[PATCH v2 07/10] nvme-pci: Use PCI p2pmem subsystem to manage the CMB

Tue Mar 6 02:40:51 PST 2018

On Tue, Mar 6, 2018 at 12:14 PM, Logan Gunthorpe <logang at deltatee.com> wrote:
>
> On 05/03/18 05:49 PM, Oliver wrote:
>>
>> It's in arch/powerpc/kernel/io.c as _memcpy_toio() and it has two full
>> barriers!
>>
>> Awesome!
>>
>> Our io.h indicates that our iomem accessors are designed to provide x86ish
>> strong ordering of accesses to MMIO space. The git log indicates
>> arch/powerpc/kernel/io.c has barely been touched in the last decade so
>> odds are most of that code was written in the elder days when people
>> were less aware of ordering issues. It might just be overly conservative
>> by today's standards, but maybe not (see below).
>
>
> Yes, that seems overly conservative.
>
>> (I'm not going to suggest ditching the lwsync trick. mpe is not going
>> to take that patch
>> without a really good reason)
>
>
> Well, that's pretty gross. Is this not exactly the situation mmiowb() is
> meant to solve? See [1].

Yep, mmiowb() is supposed to be used in this situation. According to BenH,
author of that io_sync hack, we implement the stronger semantics
so that we don't break existing drivers that assume spin_unlock() does
order i/o even though it's not supposed to. At a guess the x86 version of
spin_unlock() happens to do that so the rest of us need to either live
with it or fix all the bugs :)

> Though, you're right in principle. Even if power was similar to other
> systems in this way, it's still a risk that if these pages get passed
> somewhere in the kernel that uses a spin lock like that without an mmiowb()
> call, then it's going to have a bug. For now, the risk is pretty low as we
> know exactly where all the p2pmem pages will be used but if it gets into
> other places, all bets are off.

Yeah this was my main concern with the whole approach. For ioremap()ed
memory we have the __iomem annotation to help with tracking when we
need to be careful, but we'd lose that entirely here.
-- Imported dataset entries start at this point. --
At the ML-r2SCAN+rVV10 level, amorphous Al51Y23Si18Hf8 oxide (remark: a learned potential made the glass) shows a volumetric mass density of 4.13 g cm⁻³.

According to ML-DFT-r2SCAN, amorphous Ni78W14N8 (remark: a learned potential made the glass) has a volumetric mass density of 10.91 g cm⁻³.

According to ML-r2SCAN+rVV10, amorphous Hf43La29Ti19Si9 oxide (remark: a learned potential made the glass) has a volumetric mass density of 6.86 g cm⁻³.

At the ML-r2SCAN+rVV10 level, amorphous Si0.8Al0.2O1.405N0.33 (remark: a learned potential made the glass) shows a volumetric mass density of 2.52 g cm⁻³.

According to ML-r2SCAN+rVV10, amorphous Zr29As48Te23 (remark: a learned potential made the glass) has a volumetric mass density of 5.64 g cm⁻³.

According to ML-r2SCAN+rVV10, amorphous (ZnO)0.559(SnO2)0.237(In2O3)0.075(HfO2)0.129 (remark: a learned potential made the glass) has a volumetric mass density of 6.69 g cm⁻³.

At the ML-r2SCAN+rVV10 level, amorphous Al0.67Mg0.33O0.484N0.568 (remark: a learned potential made the glass) shows a volumetric mass density of 2.95 g cm⁻³.

According to ML-r2SCAN+rVV10, amorphous Ge12Si67Sb21 (remark: a learned potential made the glass) has a volumetric mass density of 4.21 g cm⁻³.

According to ML-r2SCAN+rVV10, amorphous Ga20Ge17S63 (remark: a learned potential made the glass) has a volumetric mass density of 3.11 g cm⁻³.

According to ML-r2SCAN+rVV10, amorphous (HfO2)0.681(TiO2)0.238(Nb2O5)0.081 (remark: a learned potential made the glass) has a volumetric mass density of 7.57 g cm⁻³.

At the ML-r2SCAN+rVV10 level, amorphous Al75Co19Ba6 oxide (remark: a learned potential made the glass) shows a volumetric mass density of 3.73 g cm⁻³.

According to ML-r2SCAN+rVV10, amorphous Si0.8Mg0.2O0.9N0.6 (remark: a learned potential made the glass) has a volumetric mass density of 2.76 g cm⁻³.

Ba2Mg(BTe3)2 (C2) | ML-r2SCAN meta-GGA | average electron effective mass 0.64 m0
crystalline Pt3Nb deposited on a-Al2O3, with 4.5 interfacial O atoms per nm² | ML-r2SCAN meta-GGA (remark: a learned potential made the glass; this method failed a lab check) | effective metal work function 5.57 eV
La3Ca10Sr5Si2O30 (P2) | ML-HSE06 hybrid DFT | estimated VBM–CBM gap 0.98 eV
Pt3Te4/GaN (0001) contact | ML-r2SCAN meta-GGA | interfacial energy per unit area (γ_int) 1.41 J/m2
SnCdAg2S4 (P2_1/m) | ML-r2SCAN meta-GGA | lattice contribution to the thermal conductivity at 300 K (directional average, single isotope per element, r2SCAN + BTE) 0.59 W/(m·K)
SbNH3F5 (P2_1/c) | ML-r2SCAN+rVV10 | average electron effective mass 0.77 m0
SrRu2Au4 (I4/mmm), (001) surface | an ML model of the study of adsorption in HSE06+D4 (starting from r2SCAN's structures) | HSE06+D4 adsorption energy of hydrogen -0.23 eV
1L WSSe (S side down)/AuIn2 (111) interface | ML-r2SCAN+rVV10 | unrelaxed work of separation W_sep 0.42 J/m2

According to ML-r2SCAN meta-GGA, SmTiO2N (Pmn21) has a lattice contribution to the thermal conductivity at 300 K (directional average, single isotope per element, r2SCAN + BTE) of 4.7 W/m-K. According to ML-r2SCAN meta-GGA, tetragonal Sr24Hf6Ag2MoO39 (I-4m2) has an estimated electronic band gap of 0.88 eV. According to ML-r2SCAN meta-GGA, Be19B2C9 (P63mc) has an estimated electronic band gap of 0.00 eV. According to ML-r²SCAN+rVV10, Rh(001) on Al-ended Nb2AlC(0001) (211 MAX structure) (remark: this method failed a lab check) has a work of separation (WoS) of 5.45 J/m². At the ML-r2SCAN meta-GGA level, tetragonal LaRu2Sn2 (I4/mmm) shows a ρ(300 K) of 27.3 μΩ-cm. According to ML-r²SCAN+rVV10, amorphous lanthanum silicon oxide (La0.54Si0.46O1.73) (remark: a learned potential made the glass) has a Young's modulus E of 77 GPa. At the ML-r²SCAN+U level, hexagonal Ca2Te3O8 (P63mc) shows an average linear thermal expansion coefficient at 300 K of 11.5 10⁻⁶/K. According to ML-r²SCAN+rVV10, monolayer PtTe2 on Os(0001) has a rigid work of separation of 1.83 J/m². According to ML-HSE06 hybrid DFT, amorphous Sm59As27La14 oxynitride with 10% N (remark: a learned potential made the glass) has an estimated band gap (tail states included) of 4.17 eV. At the ML-r2SCAN meta-GGA level, Zr3Si2 on BeTe(001) shows an interfacial energy of 0.60 J/m². At the ML-r2SCAN meta-GGA level, orthorhombic Y2Ga3Fe3O12 (Pbcm) shows a shear modulus of 79 GPa. At the ML-r2SCAN meta-GGA level, the (100) surface of tetragonal MgGa2GeP4 (I-42m) (from the bulk band edges) shows an IP of 5.55 eV.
a-Al38.7Si4.8O34.5N22.1; ML-r²SCAN (remark: a learned potential made the glass); ε_s 9.1
a-SiC1.325N0.175 (density 2.310 g/cm³); ML-r²SCAN+rVV10 (remark: a learned potential made the glass); modulus of elasticity in tension 185 GPa
Cr4Ge4AsP3O4 (P1); ML-GW (G0W0 from HSE06); predicted E_gap 0.64 eV
(0001) Y3Ni8Ag surface (#160); ML-r²SCAN; vacuum work function 3.54 eV
monolayer GaS on Mg(10-10); ML-r²SCAN+rVV10 with HSE06 band edges (remark: this method failed a lab check); φ_Bn 0.35 eV
(130) PdZnAu surface (#63); an ML model of the study of adsorption in HSE06+D4 (starting from r²SCAN's structures); C adsorption energy (HSE06+D4) 4.09 eV
Sr2Hf3Te2 (#139); ML-HSE; predicted E_gap 0.00 eV
CuGa3O6 (#53); ML-r²SCAN; average electron effective mass 3.6 m_0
ML-HSE06+D3 predicts that MgSrTeSe (space group R3m) has a predicted Eg^SOC of 2.3 eV. ML-r2SCAN+SOC predicts that Ag3PTe4 (space group Pmn21) has a valence-band linear Rashba/Dresselhaus spin-splitting coefficient of 0.454 eV Å. ML-r2SCAN predicts that double perovskite Ca2ZnWO6 has a birefringence Δn of 0.02. ML-r2SCAN gives Ca8LaY3Mg4P8 (space group R-3m) a reflectivity at 633 nm of 25 %.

> I did do some work trying to make a safe
> version of io-pages and also trying to change from pages to pfn_t in large
> areas but neither approach seemed likely to get any traction in the
> community, at least not in the near term.

It's a tricky problem. HMM with DEVICE_PRIVATE might be more
palatable than the pfn_t conversion since there would still be struct pages
backing the device memory. That said, there are probably other issues with
device private memory not being part of the linear mapping, but HMM
provides some assistance there.

Oliver